Some particular items in the Bill are:
Asset threshold doubled – The asset value threshold for a debtor entering a debt agreement is currently $111,675.20.
As the EM explains, “due to the recent rises in Australian property prices, particularly in capital and major cities, the current threshold amount prevents a significant proportion of Australians from accessing the debt agreement system. Item 17 therefore doubles the threshold amount to ensure a greater proportion of debtors have access to the debt agreement system”, that is, to over $222,000.
Contributions compared to income – new paragraph 185C(4)(e) would provide that a debtor cannot give the Official Receiver a debt agreement proposal if the total payments under agreement exceed the debtor’s income by a certain percentage. The Attorney can determine this percentage by legislative instrument under new subsection 185C(4B).
Undue hardship – new subsection 185E(2AB), which provides that the Official Receiver can refuse to accept a debt agreement proposal for processing if the Official Receiver reasonably believes that complying with the debt agreement would cause undue hardship to the debtor.
Expenses – new subsection 185C(3B) which provides that a debt agreement proposal must detail the types of expenses the debt agreement administrator can recover. This requirement ensures that creditors and debtors have an opportunity to assess the reasonableness of an administrator’s practices in relation to expenses.
Referrers – new paragraphs 185C(2D)(f) and 185C(2D)(g), which require the proposed administrator to record details of any broker or referrer information, and declare whether an affected creditor is also a related entity, in the certificate required by subsection 185C(2D).
Cash incentives – under current law, a creditor could circumvent the requirement for debts to rank equally by requesting cash incentives from the proposed administrator in exchange for its acceptance of the debt agreement proposal. Therefore, new subsection 185EC(6) would introduce an offence for a proposed administrator who gives, agrees, or offers to give an affected creditor an incentive for voting a certain way on a debt agreement proposal.
Duty to refer offences – amends section 185LA to extend the duties of a debt agreement administrator to reflect those conferred on trustees under paragraphs 19(1)(h) and (i) of the Bankruptcy Act. This will improve the integrity of the debt agreement regime and ensure that misconduct is dealt with promptly by the appropriate law enforcement authorities.
Annual return deadline – amends subsection 185LEA(1) so that the applicable deadline for annual return submission is 25 business days after the financial year. This ensures consistency between the deadlines for trustee and debt agreement administrator annual returns and assists AFSA to perform its regulatory functions.

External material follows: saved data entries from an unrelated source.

Calculated properties

According to MS2, GaSc4Al2N7 [I4mm] (remark: doubtful: it includes the strain energy of another functional's geometry) has a formation energy from the elements of -1.49 eV/atom.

According to r2SCAN, a (010)-oriented surface of Ba2YbSc2S6 (C2/c) has an ionization potential of 2.12 eV.
At the r2SCAN level, Sm4MgGa6Al6 (Im-3m) shows a mean linear thermal expansion at 300 K in the full quasi-harmonic approximation by r2SCAN of 16.3 10⁻⁶/K, a share of the positive part of the expansion at 300 K that modes with a negative Grüneisen parameter cancel, by r2SCAN of 0.00 % and a thermal pressure coefficient with every mode excited by r2SCAN of 3.41 MPa/K.
At the r²SCAN, from the Fermi surface level, Rh2Pt (Immm) shows a mean plasma frequency of 8.54 eV.
At the r2SCAN level, AlP (aluminum monophosphide) (P42/mnm) shows a shear modulus of 35 GPa and a Young's modulus of 92 GPa.
According to r2SCAN, NiCrO2 (P21/m) (wavelength: 633, thickness: 10) has a share of sunlight that a flat surface absorbs of 72 %, a transmittance of daylight through a film 10 nm thick of 65 %, a width of the hyperbolic range of photon energy of 0.00 eV, a contrast of the reflectance between polarisations at 633 nm of 6 points and a redness a* less yellowness b* of 8.0.
According to r2SCAN, Ca4ZrN3 (P21/m) has a bulk modulus of 59 GPa.
At the r2SCAN level, a (0001)-oriented surface of DyZrB4 (P6/mmm) shows a work function of 3.04 eV.
At the the Boltzmann equation for a metal (on r²SCAN's electron-phonon coupling, with PBEsol's spin-orbit correction) level, Ta3B2 (Cmmm) (spin-orbit: if heavy) shows a phonon-limited resistivity at 300 K of 11.49 μΩ cm, a phonon-limited resistivity at 300 K along the best direction in r2SCAN, with any correction for spin-orbit coupling of 8.15 μΩ cm, a ratio of the highest to the lowest resistivity by direction in r2SCAN, with any correction for spin-orbit coupling of 2.25, a mean free path of electrons at 300 K in r2SCAN, with any correction for spin-orbit coupling of 14.9 nm, a Drude lifetime of the electrons at 300 K in r2SCAN, with any correction for spin-orbit coupling of 20.7 fs and a resistivity at 300 K of a square wire 8 nm wide in r2SCAN, with any correction for spin-orbit coupling of 23.3 μΩ cm.
At the r²SCAN+rVV10 level, LiZnTiWO6 (R3) shows a plasma frequency along a of 2.95 eV, a plasma frequency along b of 2.95 eV, a plasma frequency along c of 3.48 eV and a highest plasma frequency of any direction of 3.48 eV.
According to HSE06, RbErMgCl6 (P312) (remark: 4f levels left out) has a calculated band gap of 6.86 eV.
At the a fit to the RPA's screening (on r²SCAN's bands) level, AcAlN2 (P212121) shows an inverse range of the screening of 1.36 Å⁻¹.
According to r²SCAN, with independent particles, Bi4As3Te (Pm) has a film's extinction coefficient k at 193 nm of 1.67, a film's refractive index n at 193 nm of 1.02 and a thickness for an optical density of 3 at 193 nm of 68 nm.
According to r2SCAN, GaAsO4 (gallium(III) arsenate) (Cmmm) (temperature: 300, grain: 20) has a lattice thermal conductivity in its best direction at 300 K by the Boltzmann equation in r2SCAN of 41.18 W/(m K), a mean lattice thermal conductivity with one isotope of each element at 300 K by the Boltzmann equation in r2SCAN of 31.21 W/(m K), a share of the heat-carrying phonons' scattering that is by four-phonon collisions at 300 K by the Boltzmann equation in r2SCAN of 8.2 %, a free path beyond which half of the heat is carried at 300 K by the Boltzmann equation in r2SCAN of 49.9 nm, a lattice thermal conductivity along a at 300 K by the Boltzmann equation in r2SCAN of 38.36 W/(m K) and a lattice thermal conductivity along b at 300 K by the Boltzmann equation in r2SCAN of 13.15 W/(m K).
At the r2SCAN level, Li15Al2N2 (P3m1) (spin-restricted) shows a calculated band gap of 0.00 eV.
At the PBEsol level, DyMg2Ir3 (P-3m1) shows a bulk modulus of 150 GPa.
According to r²SCAN, from the optical spectrum, TbDyTe2 (R-3m) has a plasma energy of the free electrons of 5.90 eV.
According to r2SCAN, a (001)-oriented surface of Mo3Bi2 (I4/mmm) has a surface energy of 0.11 J/m2.
At the r2SCAN level, CaZn3BiSb2Te (P-3m1) shows a density of 5.90 g/cm³, an energy above competing phases of 60 meV/atom and a cohesive energy of 2.47 eV/atom.
At the r2SCAN level, a (110)-oriented surface of ScGaS3 (Cc) shows a surface energy of 0.40 J/m2.
At the r2SCAN level, MnFe (Pm-3m) shows a magnetic moment of 0.00 μB/atom.
At the r²SCAN+rVV10 level, a (201)-oriented surface of RbAgSe2 (P4/mbm) shows a surface energy of 0.31 J/m2.
At the r2SCAN level, a (011)-oriented surface of ScMo2C2H (Imm2) shows a surface energy of 2.02 J/m2.
At the Boltzmann equation in r²SCAN+U level, CuNb2O6 (copper(II) niobate) (Pbcn) (remark: without scattering by spins) shows a ratio of the best direction's lattice thermal conductivity to the worst's at 300 K by the Boltzmann equation in r2SCAN+U of 1.53, a lattice thermal conductivity in r2SCAN+U at 300 K in the worst direction of 3.40 W/(m K) and a mean lattice thermal conductivity at 300 K by the Boltzmann equation in r2SCAN+U of 4.47 W/(m K).
According to r2SCAN, Pd4AuO5 (P42/m) has a bulk modulus of 171 GPa.
According to r2SCAN, Pr3HfSb5 (P63/mcm) (spin-restricted) (remark: 4f levels left out) has a calculated band gap of 0.00 eV.
According to r2SCAN, Ag3CrO4 (C2) has a formation energy of -0.91 eV/atom.
At the r2SCAN level, Al4Si4C7 (R-3m) shows a volume of 10.8 Å³/atom.
At the r²SCAN+rVV10 level, AlN (aluminium nitride) (temperature: 300, grain: 20) shows a lattice thermal conductivity in its best direction at 300 K by the Boltzmann equation in r2SCAN of 359.40 W/(m K), a mean lattice thermal conductivity with one isotope of each element at 300 K by the Boltzmann equation in r2SCAN of 346.75 W/(m K), a share of the heat-carrying phonons' scattering that is by four-phonon collisions at 300 K by the Boltzmann equation in r2SCAN of 2.0 %, a free path beyond which half of the heat is carried at 300 K by the Boltzmann equation in r2SCAN of 279.5 nm, a lattice thermal conductivity along a at 300 K by the Boltzmann equation in r2SCAN of 359.40 W/(m K) and a lattice thermal conductivity along b at 300 K by the Boltzmann equation in r2SCAN of 359.40 W/(m K). In experiments on AlN (P63mc), the thermal conductivity is 180 W/(m K) (substrate ceramic).
According to r2SCAN, FrH (francium hydride) (Fm-3m) has a bulk modulus of 9 GPa.
According to r2SCAN, ScAg4 (I4/m) has a formation energy of -0.19 eV/atom.
At the r2SCAN level, Na7CN2 (P4/mmm) shows a density of 1.38 g/cm³, an energy above competing phases of 70 meV/atom, a cohesive energy of 2.69 eV/atom and a states at Fermi level of 0.24 per eV per atom.
At the r2SCAN level, IrZnIn2 (P42/mnm) shows a shear modulus of 58 GPa and a Young's modulus of 148 GPa.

CoBi$_2$O$_5$ (space group P1) (non-spin-polarized) was studied in r2SCAN+U+rVV10, where its ΔH$_f$ equals -1.3 eV atom⁻¹.
SnTiAg$_2$O$_6$ (space group P2/m) was studied in r2SCAN+rVV10, where its maximum local magnetic moment equals 0.38 μ_B and its magnetic polarization J equals 0.00 T.
Within r2SCAN+rVV10, Ni$_3$WP$_4$ (space group P$\bar{6}$m2) is found to have a mean atomic volume of 13 Å³/atom.
BiLaSbO$_6$ (space group C2/c) was studied in r2SCAN+rVV10, where its magnetic moment per atom equals 0.0 μ_B/atom.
DFT results

We ran PBEsol ΔSCF on r²SCAN+rVV10 geometries on a C atom (in C4H10OSi; bonded to 3 H and O) of the adsorbed product of the step O-H* + O-Si(nPr)(OMe)2* → (O)2Si(nPr)(OMe)* + MeOH (earlier: Si(nPr)(OMe)3 binds at O-H and loses OMe as MeOH) on OH-terminated amorphous SiO2 (4.1 OH nm⁻²) (θ = 0.69 nm⁻²) (remark: not checked against measurements; one small patch, and a learned potential made the glass; the surface is metastable, as it has a lower form; the product may have lower forms) and found that its core-level C 1s binding-energy shift (relative to C bonded to 3 H and O in gaseous Si(nPr)(OMe)3) is 0.15 eV.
Computed values

## CsSr4 (space group R-3m)
PBEsol results
calculated band gap: 0.00 eV

## ordered In0.6Ga0.2Al0.2N (space group R3m, #160)
r²SCAN results
hole mass (harmonic mean over directions): 0.248 m_e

Insurance – the absence of a requirement to hold insurance is problematic because large amounts of money flow through the debt agreement system and the larger administrators deal with considerably larger inflows of money than an average registered trustee.
There would be new provisions that require debt agreement administrators to obtain adequate and appropriate professional indemnity and fidelity insurance, similar to the requirements set out in paragraph 20-20(4)(b) of the Bankruptcy Act, in order to have their applications for registration and renewal of registration approved by the Official Receiver.
Interview of applicants for registration – new subsection (1A) into section 186C to require the Inspector-General to interview applicants for registration as debt agreement administrators as soon as practicable after receiving the application. This amendment will minimise delays in processing applications and provide the Inspector-General with sufficient flexibility to adjust timeframes to reflect the varying levels of complexity that each application presents. This amendment aligns with a similar obligation for the assessment of trustee registrations.
Fit and proper – the Inspector-General may refuse to approve an application for registration if the individual is not a fit and proper person.